Essays on supply chain management : risk management and productivity spillovers Serpa, Juan Camilo

Abstract

This thesis comprises three independent essays on supply chain management. In the first essay we collect data on 27,000 vertical relationships to study the importance of different channels of productivity spillovers between upstream and downstream firms. We explore the relative influence of two types of channels: endogenous and exogenous. The endogenous channel measures how a firm's productivity is affected by knowledge transfers (arising from collaboration and peer-mentoring). The exogenous channels measure the extent to which productivity is influenced by the partners' characteristics (e.g. geographic location, inventory turnover, financial leverage, etc.). We find that the endogenous channel is the primary source of spillovers. We also find that a firm's productivity is influenced more by the operational, than by the financial characteristics of its partners. The second essay unveils a previously unexplored role of business insurance in managing supply chain risk.

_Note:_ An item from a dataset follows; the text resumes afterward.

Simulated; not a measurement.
{"reaction": "La(OEt)3 → LaH(OEt)2 + MeCHO", "what": "β-Hydride elimination from OEt in triethoxolanthanum, in the gas", "ligands": {"OEt": "ethoxo"}, "about": "Each species is calculated as one uncharged molecule in vacuum, in its lowest form found, whatever its form in a real solid, liquid or vapour. Molecules are chosen to fill series, and some have never been made.", "series": ["β-Hydride elimination from OEt in M(OEt)3, in the gas", "β-Hydride elimination from X in LaX3, in the gas"], "method": {"program": "The DFT code, in Gaussian basis sets, with all electrons and scalar relativity (X2C).", "structures": "Shapes, conformers and spins were searched with the learned potential OrbMol-v2. The lowest few of each spin were then relaxed in PBE0-D3(BJ), which also gave the harmonic vibrations. That used x2c-TZVPPall on C and H, and the energies' basis on other atoms.", "energies": "Single points on those structures, each with a search for lower electronic states, in x2c-TZVPPall (quadruple zeta from K on) with added diffuse functions, and with no counterpoise correction. Open shells are unrestricted, and so is a singlet where that lowers it. Each species has the spin that is lowest in ωB97M-V, which is the main method. ωB97M(2) is a double hybrid.", "CCSD(T)": "On restricted Hartree–Fock orbitals, in x2c-TZVPPall, plus MP2's change on going to x2c-QZVPPall with added diffuse functions. Hf to Hg instead have cc-pwCVTZ-PP and cc-pwCVQZ-PP, with core potentials. The valence is correlated, with any shells just under it, and the rest is frozen. It isn't extrapolated to a complete basis.", "thermal_terms": "An ideal gas at 1 bar, of rigid rotors with PBE0-D3(BJ)'s unscaled harmonic vibrations. The entropy of modes under about 100 cm⁻¹ is damped by Grimme's formula. Only one conformer counts, so entropies and free energies of floppy molecules are rough. All the methods share these terms, and the spin–orbit shift.", "charges_and_bond_orders": "Intrinsic charges and spin populations come from the DFT code's own form of intrinsic atomic orbitals, and bond orders are Wiberg–Mayer indices in similar orbitals.", "spin_orbit_coupling": "Its shift is that of self-consistent two-component PBE0, in a triple-zeta basis with spin–orbit core potentials on heavy atoms. A light degenerate radical has its first-order lowering instead, and a free F, Cl or Br atom has its hydride's shift plus that lowering (an atom's from the DFT code's built-in PBE atom)."}, "check_against_measurements": "This kind of step is unchecked, as the check had no such case. On 16 measured enthalpies of reductive elimination (of H2, CH4, SiH4 or a halogen, mostly from groups 13 and 14), ωB97M-V is off by a mean of 11 kJ/mol (3.7%), and passes the marks that were set beforehand.", "check_of_the_search": "Of 139 random reactions that were searched again, with 2.5 times the effort and other random starts, 0 of 263 species and 2 of 32 saddles came out over 4 kJ/mol lower. The largest fall in a barrier was 41 kJ/mol (13%). The reaction enthalpies moved by a mean of 0.1 kJ/mol (0.04%). That leaves out 1 whose repeat hadn't ended.", "products_less_reactants": {"enthalpy_at_298_K_kJ_per_mol": {"ωB97M-V": 241.2, "PBE0-D3(BJ)": 247.8, "r²SCAN-D4": 246.9, "ωB97M(2)": 244.1, "CCSD(T)": 242.9}, "agreement": "The 5 values agree on its sign. They span 7 kJ/mol, or 3% of ωB97M-V's.", "its_parts_kJ_per_mol": {"ωB97M-V electronic energy": 264.5, "spin–orbit shift": -0.1, "PBE0-D3(BJ) zero-point energy": -24.1, "heating to 298 K": 0.9}, "PBE0-D3(BJ)_entropy_at_298_K_J_per_mol_K": 164, "ωB97M-V_Gibbs_energy_at_1_bar_kJ_per_mol": {"298 K": 192, "500 K": 156, "700 K": 118}, "D3(BJ)_dispersion's_part_of_PBE0's_value_kJ_per_mol": 6.9}, "barrier": {"path": "One step, in the reactant's spin, in which a hydrogen moves from the ligand's β carbon to the centre, through a four-membered ring. No other mechanism was searched, and one may be faster.", "no_result": "In 32 tries the learned potential OrbMol-v2 found no saddle point that joins these reactants and products. That doesn't show that there is none."}, "species": [{"species": "La(OEt)3", "name": "triethoxolanthanum", "formula": "C6H15LaO3", "spin": "singlet", "starts_relaxed": {"by the learned potential": 56, "by DFT, until clearly higher": 3}, "in_PBE0-D3(BJ)": {"bonds_to_the_centre": [{"ligand": "OEt", "count": 3, "distances_Å": {"La–O": 2.143}, "bond_order": 1.0, "relaxed_force_constant_N_per_m": 229, "ligand's_intrinsic_charge_e": -0.41}], "angles_degrees": {"O–La–O": [111, 113]}, "centre's_charge_e": {"intrinsic": 1.24, "Bader": 2.15}, "dipole_moment_D": 2.75, "highest_filled_level_eV": -6.98, "orbital_gap_eV": 5.83, "zero_point_energy_kJ_per_mol": 544.5, "entropy_at_298_K_J_per_mol_K": 560, "strongest_harmonic_infrared_bands_[cm⁻¹,km/mol]": [[354, 222], [920, 146], [1165, 1052], [2974, 397], [3117, 242]], "atoms_Å": "La 0.000 0.000 0.000; C -1.637 0.452 3.796; C -1.375 1.582 2.819; O -0.866 1.114 1.613; H -2.048 0.832 4.735; H -0.711 -0.083 4.020; H -2.348 -0.261 3.373; H -2.310 2.132 2.641; H -0.674 2.298 3.271; C -2.149 -3.336 1.381; C -1.281 -3.270 0.140; O -0.801 -1.986 -0.090; H -3.006 -2.666 1.283; H -2.521 -4.350 1.547; H -1.580 -3.030 2.262; H -1.862 -3.611 -0.729; H -0.442 -3.973 0.245; C 3.835 -1.119 1.238; C 3.513 -0.062 0.200; O 2.145 0.051 -0.018; H 4.913 -1.200 1.396; H 3.460 -2.094 0.919; H 3.368 -0.870 2.194; H 4.022 -0.314 -0.742; H 3.924 0.904 0.527"}}, {"species": "LaH(OEt)2", "name": "diethoxohydridolanthanum", "formula": "C4H11LaO2", "spin": "singlet", "starts_relaxed": {"by the learned potential": 32, "by DFT, until clearly higher": 3}, "in_PBE0-D3(BJ)": {"bonds_to_the_centre": [{"ligand": "H", "count": 1, "distances_Å": {"La–H": 2.156}, "bond_order": 0.83, "relaxed_force_constant_N_per_m": 89, "ligand's_intrinsic_charge_e": -0.4}, {"ligand": "OEt", "count": 2, "distances_Å": {"La–O": 2.113}, "bond_order": 1.09, "relaxed_force_constant_N_per_m": 249, "ligand's_intrinsic_charge_e": -0.36}], "angles_degrees": {"H–La–O": [109], "O–La–O": [112]}, "centre's_charge_e": {"intrinsic": 1.12, "Bader": 2.06}, "dipole_moment_D": 4.51, "highest_filled_level_eV": -5.84, "orbital_gap_eV": 4.54, "zero_point_energy_kJ_per_mol": 374.6, "entropy_at_298_K_J_per_mol_K": 461, "strongest_harmonic_infrared_bands_[cm⁻¹,km/mol]": [[226, 227], [399, 289], [1157, 433], [1176, 594], [1274, 502]], "atoms_Å": "La 0.000 0.000 0.000; H -1.452 -1.391 -0.780; C 1.099 2.988 -2.622; C -0.166 2.986 -1.789; O -0.252 1.857 -0.976; H 1.149 3.879 -3.253; H 1.134 2.109 -3.269; H 1.983 2.973 -1.980; H -0.198 3.890 -1.166; H -1.042 3.029 -2.450; C 3.424 -0.642 -2.211; C 3.200 -1.128 -0.794; O 1.932 -0.789 -0.324; H 3.326 0.445 -2.264; H 2.688 -1.084 -2.886; H 4.421 -0.915 -2.564; H 3.326 -2.218 -0.754; H 3.965 -0.698 -0.133"}}, {"species": "MeCHO", "name": "acetaldehyde", "formula": "C2H4O", "smiles": "CC=O", "spin": "singlet"}], "run_times": ["search over shapes, conformers and spins, with the learned potential OrbMol-v2, 3 runs (7 to 25 atoms): 18 to 206 s each on 4 vCPUs (AMD EPYC).", "PBE0-D3(BJ) relaxations and vibrations, in the DFT code (25 atoms): 814 s on 16 vCPUs (AMD EPYC).", "single points in four functionals, with PBE0's charges and bond orders, in the DFT code (25 atoms): 167 s on 16 vCPUs (AMD EPYC).", "PBE0-D3(BJ) relaxations and vibrations, in the DFT code (18 atoms): 582 s on 8 vCPUs (AMD EPYC).", "single points in four functionals, with PBE0's charges and bond orders, in the DFT code (18 atoms): 179 s on 8 vCPUs (AMD EPYC).", "PBE0-D3(BJ) relaxations and vibrations, in the DFT code (7 atoms): 23 s on 4 vCPUs (AMD EPYC).", "single points in four functionals, with PBE0's charges and bond orders, in the DFT code (7 atoms): 18 s on 4 vCPUs (AMD EPYC).", "PBE0 single points without and with spin–orbit coupling, in the DFT code, 2 runs (18 to 25 atoms): 11 to 26 s each on 8 vCPUs (AMD EPYC).", "CCSD(T) in a triple-zeta basis, and MP2 in a quadruple-zeta one, in the DFT code (25 atoms): 46 s on one H200.", "CCSD(T) in a triple-zeta basis, and MP2 in a quadruple-zeta one, in the DFT code (18 atoms): 391 s on 32 vCPUs (Intel Xeon).", "PBE0 single points without and with spin–orbit coupling, in the DFT code (7 atoms): 4 s on 4 vCPUs (AMD EPYC).", "CCSD(T) in a triple-zeta basis, and MP2 in a quadruple-zeta one, in the DFT code (7 atoms): 10 s on 4 vCPUs (AMD EPYC).", "search for the saddle point, with the learned potential OrbMol-v2 (25 atoms): 870 s on 4 vCPUs (AMD EPYC)."]}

We show that firms may strategically buy insurance purely as a commitment mechanism to prevent excessive free-riding by other firms. Specifically, we show that contractual incentives alone leave wealth-constrained firms with low incentives to prevent operational accidents, and firms with sufficient wealth with excessive incentives. Insurance allows the latter firms to credibly commit to lower effort, thereby mitigating the incentives of the wealth-constrained firms to free-ride. The third essay explores the interplay between public policy and risk management, when governments must strike a balance between safety and industry welfare. We focus on industries where operational accidents can be destructive and, as a result, where the cost of third-party liability is significant. Firms in these industries may be discouraged from entering the market as a result of these costs. If entry is inefficiently low, a social planner can incentivize firms through ex ante subsidies, which defray the costs associated with making operations safer, or ex post subsidies, which mitigate the financial damages caused by the accident. We demonstrate that when the social planner values reliability over market competition, it is optimal to offer ex ante subsidies alone. Conversely, when competition outweighs the benefits of reliability, a combination of ex ante and ex post subsidies is optimal.